I have an ES cluster with 4 nodes:
number_of_replicas: 1
search01 - master: false, data: false
search02 - master: true, data: true
search03 - master: false,
I had two indices with unassigned shards that didn't seem to be self-healing. I eventually resolved this by temporarily adding an extra data-node[1]. After the indices became healthy and everything stabilized to green, I removed the extra node and the system was able to rebalance (again) and settle on a healthy state.

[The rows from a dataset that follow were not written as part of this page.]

DFT results

intermetallic Ca2In (P6_3/mmc) was studied in DFT-r2SCAN, where its imaginary part of the interband dielectric function at 0.5 eV equals 18, its imaginary part of the interband dielectric function at 0.75 eV equals 25, its imaginary part of the interband dielectric function at 1 eV equals 24, its imaginary part of the interband dielectric function at 1.25 eV equals 24, its imaginary part of the interband dielectric function at 1.5 eV equals 26 and its imaginary part of the interband dielectric function at 2 eV equals 14.
Within DFT-r2SCAN, the lanthanum platinum silicide La3Pt2Si3 (Cmcm) is found to have a ρλ along the worst axis of 76.3 ×10⁻¹⁶ Ω m².
Within DFT-r2SCAN, Y4N3F (Cmmm) is found to have a 4d-projected local density of states at the Fermi level per eV per yttrium atom of 0.49, a 2p-projected local density of states at the Fermi level per eV per nitrogen atom of 0.059 and a 2p-projected local density of states at the Fermi level per eV per fluorine atom of 0.041.
Within r²SCAN+rVV10, NaAgMnTe2 (P3m1) is found to have a K/μ of 2.32, a longitudinal sound velocity of 3.04 km/s, a shear wave velocity of 1.59 km/s, an average elastic wave velocity vm of 1.78 km/s, a Debye temp. of 177 K and a minimal lattice thermal conductivity (k_min) of 0.39 W m-1 K-1.
La2NiPdC (P4/mmm) was studied in DFT-r2SCAN, where its L* (CIELAB colour) equals 78, its color coordinate a* equals -4, its CIELAB b* equals 7 and its chroma C* equals 8.
ordered Hf0.5Ti1.5Fe (P4/mmm) was studied in DFT-r2SCAN, where its mean atomic volume equals 15.4 Å³ per atom.
intermetallic YCoRuGa2 (I-4m2) was studied in DFT-r2SCAN, where its imaginary part of the interband dielectric function at 3 eV equals 10 and its imaginary part of the interband dielectric function at 5 eV equals 6.1.
Within DFT-r2SCAN, intermetallic Sr3MgZn8 (R3m) is found to have an imaginary part of the interband dielectric function at 0.5 eV of 131, an imaginary part of the interband dielectric function at 0.75 eV of 68, an imaginary part of the interband dielectric function at 1 eV of 47, an imaginary part of the interband dielectric function at 1.25 eV of 36, an imaginary part of the interband dielectric function at 1.5 eV of 29 and an imaginary part of the interband dielectric function at 2 eV of 18.
the hafnium selenide Hf3Se4 (C2/m) was studied in DFT-r2SCAN, where its reflectivity (450 nm) equals 24 %, its reflectivity (550 nm) equals 24 %, its reflectivity (633 nm) equals 38 % and its reflectivity (650 nm) equals 43 %.
Within DFT-r2SCAN, intermetallic MgPdPt2 (P4/mmm) is found to have a bare Drude plasma energy of 6.32 eV, a smallest principal value of unscreened ħω_p of 6.06 eV, a plasmonic FOM (−Re ε/Im ε) at 633 nm of 0.49, a solar absorptivity of the opaque material of 30 %, a luminous transmittance T_lum for a 10 nm thin film of 22 % and a mean imaginary part of the interband dielectric function from 800 to 2500 nm of 36.
Within DFT-r2SCAN, Mg5(BO3)3F (Pnma) is found to have a C11 of 210 GPa, a C12 of 79.6 GPa, a C13 of 73.0 GPa, a C22 of 237 GPa, a C23 of 70.8 GPa and a C33 of 313 GPa.
Within DFT-r2SCAN, TiNbB2 (Amm2) is found to have an absolute value of eQV_zz/h at the niobium nucleus of 30.9 MHz and a highest NQR transition frequency for Nb of 4.91 MHz.
the cesium zinc iodide Cs2Zn3I8 (Cm) was studied in r²SCAN+rVV10, where its electric field gradient Vzz at Cs equals 4.58 ×10²¹ V/m², its Cs-site field-gradient asymmetry parameter equals 0.48, its absolute value of eQV_zz/h at the cesium nucleus equals 0.379 MHz and its highest NQR transition frequency for Cs equals 0.079 MHz.
Within r²SCAN+U, Ag3MnF8 (C222) is found to have a 4d-projected local density of states at the Fermi level per eV per silver atom of 1.26, a 3d-projected local density of states at the Fermi level per eV per manganese atom of 0.070 and a 2p-projected local density of states at the Fermi level per eV per fluorine atom of 0.22.
Within DFT-r2SCAN, intermetallic Y3In (I4/mmm) is found to have a formation enthalpy of -0.31 eV/atom.
Within DFT-r2SCAN, Ti2W (I4/mmm) is found to have a L* (CIELAB colour) of 77, a color coordinate a* of 3, a CIELAB b* of 1 and a chroma C* of 3.
intermetallic Ba2ZnIn3Al4 (P-4m2) was studied in DFT-r2SCAN, where its mean atoms-in-molecules (AIM) charge on Ba equals 1.20 e, its mean atoms-in-molecules (AIM) charge on Zn equals -0.56 e, its mean atoms-in-molecules (AIM) charge on In equals -1.06 e and its mean atoms-in-molecules (AIM) charge on Al equals 0.34 e.
Within DFT-r2SCAN, intermetallic La4MnGa12 (Im-3m) is found to have a magnetic moment per atom of 0.00 μ_B/atom.
Within DFT-r2SCAN, ordered TaGa0.5Al0.5 (Cmcm) is found to have a ρλ along the worst axis of 30.3 ×10⁻¹⁶ Ω m².
the bismuth nickel palladium oxide Bi2NiPdO6 (P2_1/c) was studied in r²SCAN+U, where its magnetic moment per atom equals 0.00 μ_B/atom.
Within DFT-r2SCAN, intermetallic MnNi4Zn5 (P4/mmm) is found to have a C11 of 206 GPa, a C12 of 76.0 GPa, a C13 of 132 GPa, a C33 of 161 GPa, a C44 of 112 GPa and a C66 of 75.1 GPa.
Within DFT-r2SCAN, intermetallic Mn2Co4Zn3 (P-3m1) is found to have a mean atoms-in-molecules (AIM) charge on Mn of 0.46 e, a mean atoms-in-molecules (AIM) charge on Co of -0.26 e and a mean atoms-in-molecules (AIM) charge on Zn of 0.04 e.
Ta2Fe3Al (P63/mmc) was studied in DFT-r2SCAN, where its maximum sphere-projected spin moment equals 2.16 μ_B and its stabilization energy of the best altermagnetic state over the best competing magnetic state equals -264 meV per magnetic atom.
Within r²SCAN shifted to the HSE06 gap, Li3Al3SiO8 (R-3m) is found to have an ordinary refractive index at 589 nm of 1.68 and a nc(589 nm) of 1.65.
Within DFT-r2SCAN, RbInW2O8 (P-3m1) is found to have a CBM effective mass of 5.90 m_0.
Zr3Fe4Si4 (Immm) was studied in DFT-r2SCAN, where its minimum Fe–Si interatomic distance equals 2.37 Å and its minimum Zr–Si interatomic distance equals 2.77 Å.
Within DFT-r2SCAN, intermetallic LaNbGa (P4/nmm) is found to have an avg. Bader vol. (La) of 27.4 Å3, an avg. Bader vol. (Nb) of 19.7 Å3 and an avg. Bader vol. (Ga) of 27.2 Å3.
K2SbO2(PO4) (Pnma) was studied in DFT-r2SCAN, where its bulk modulus B0 equals 46 GPa.
Within r²SCAN+rVV10, Tb4OsBr4 (C2/c) is found to have an energy spacing of the two uppermost valence bands of 0.00 eV.
Within r²SCAN+rVV10, the gallium tin bismuth telluride GaSnBiTe (R3m) is found to have a formation enthalpy of -0.13 eV/atom.
zinc-blende MnS was studied in DFT-r2SCAN, where its mean atoms-in-molecules (AIM) charge on Mn equals 1.22 e and its mean atoms-in-molecules (AIM) charge on S equals -1.22 e.
Within DFT-r2SCAN, HfRu6Al5 (Immm) is found to have a 5d-projected local density of states at the Fermi level per eV per hafnium atom of 0.19, a 4d-projected local density of states at the Fermi level per eV per ruthenium atom of 1.30 and a 3p-projected local density of states at the Fermi level per eV per aluminum atom of 0.17.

It's a good idea to avoid killing multiple data nodes at once (which is how I got into this state). Likely, I had failed to preserve any copies/replicas for at least one of the shards. Luckily, Kubernetes kept the disk storage around, and reused it when I relaunched the data-node.
...Some time has passed...
Well, this time just adding a node didn't seem to be working (after waiting several minutes for something to happen), so I started poking around in the REST API.
GET /_cluster/allocation/explain
This showed my new node with "decision": "YES"
.
By the way, all of the pre-existing nodes had "decision": "NO"
due to "the node is above the low watermark cluster setting"
. So this was probably a different case than the one I had addressed previously.
Then I made the following simple POST[2] with no body, which kicked things into gear...
POST /_cluster/reroute
Other notes:
Very helpful: https://datadoghq.com/blog/elasticsearch-unassigned-shards
Something else that may work. Set cluster_concurrent_rebalance
to 0
, then to null
-- as I demonstrate here.
[1] Pretty easy to do in Kubernetes if you have enough headroom: just scale out the stateful set via the dashboard.
[2] Using the Kibana "Dev Tools" interface, I didn't have to bother with SSH/exec shells.